Consider the Hilbert space $V = L^2(Z(\mathbb{A})\mathrm{GL}_2(\mathbb{Q})\backslash \mathrm{GL}_2(\mathbb{A}))$. This is a unitary representation of $\mathrm{GL}_2(\mathbb{A})$, acting by right multiplication, so we can ask for the spectrum of unitary irreducible representations appearing in its decomposition.
$\mathrm{GL}_2(\mathbb{R})$ naturally embeds into $\mathrm{GL}_2(\mathbb{A})$, and let us define $V_0$ to be the subspace of $V$ consisting of vectors fixed by $\mathrm{GL}_2(\mathbb{R})$. The action of $\mathrm{GL}_2(\mathbb{A})$ on $V$ preserves $V_0$.
Question: What is the decomposition of $V_0$ into irreducible representations of $\mathrm{GL}_2(\mathbb{A})$? In other words, what are the automorphic representations which are trivial representations of $\mathrm{GL}_2(\mathbb{R})$?
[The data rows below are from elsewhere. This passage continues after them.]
Task: estimate the DFT-PBE result for the (11-20) surface of ferroelectric LiTaO3 in R3c (5.1 Å film).
Answer: CBM depth below vacuum 2.3 eV

Q: What does DFT-PBEsol give for a nanosheet of SnGeSe2 in P21/m (1L)?
A: The CBM depth below vacuum is 4.0 eV.

Q: What does LAK give for the (110) facet of rock-salt KH (15.9 Å thick film)?
A: The CBM depth below vacuum is 0.6 eV.

Task: estimate the HSE06@PBE result for the (11-20) facet of NaYO2 in R-3m (5.1 Å thick film).
Answer: CBM depth below vacuum 1.7 eV

In the lab, ZrO2 (phase not stated) shows an electron affinity of 2.07 eV.
Q: What does DFT-PBE give for the (100) facet of ZrO2 in P42/nmc (7.2 Å thick film)?
A: The CBM depth below vacuum is 2.5 eV.

Q: What does DFT-PBE give for a (110) film of AlN (about 11 Å thick, with B for the outermost Al)?
A: The CBM depth below vacuum is 5.4 eV.

Q: What does PBE+D3(BJ) give for a nanosheet of SnPt3S8 in P-3m1 (2 ML)?
A: The CBM depth below vacuum is 4.9 eV.

Task: estimate the DFT-PBEsol result for the (010) surface of MgSnO2 in P21/m (7.0 Å film).
Answer: CBM depth below vacuum 2.9 eV

Q: What does DFT-PBEsol give for the (010) facet of InGaAlAs3 in Imm2 (8.2 Å thick film)?
A: The CBM depth below vacuum is 4.1 eV.

Task: estimate the PBE0@PBE result for the (11-20) facet of MgZnTe2 in P3m1 (6.7 Å thick film).
Answer: CBM depth below vacuum 2.7 eV

Measurements on SiO2 (amorphous) find an electron affinity of 0.9 eV (298 K).
Task: estimate the DFT-r2SCAN result for the (100) facet of SiO2 in Pna21 (12.7 Å thick film).
Answer: CBM depth below vacuum 4.2 eV

Q: What does DFT-PBE give for the (010) facet of GaB2N2As in Cm (9.1 Å thick film) (remark: doubtful: the cells may differ in a second way, such as a distortion that only some of them made, so their differences needn't come from the stated change)?
A: The CBM depth below vacuum is 3.9 eV.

Comment: I couldn't easily find this question answered in the literature, because there the focus is on cuspidal representations, and the trivial representation of $\mathrm{GL}_2(\mathbb{R})$ is not cuspidal. So the answer should somehow be encoded in the properties of the Eisenstein series, because in the classical theory the trivial representation = constant function, appears as a pole of the Eisenstein series.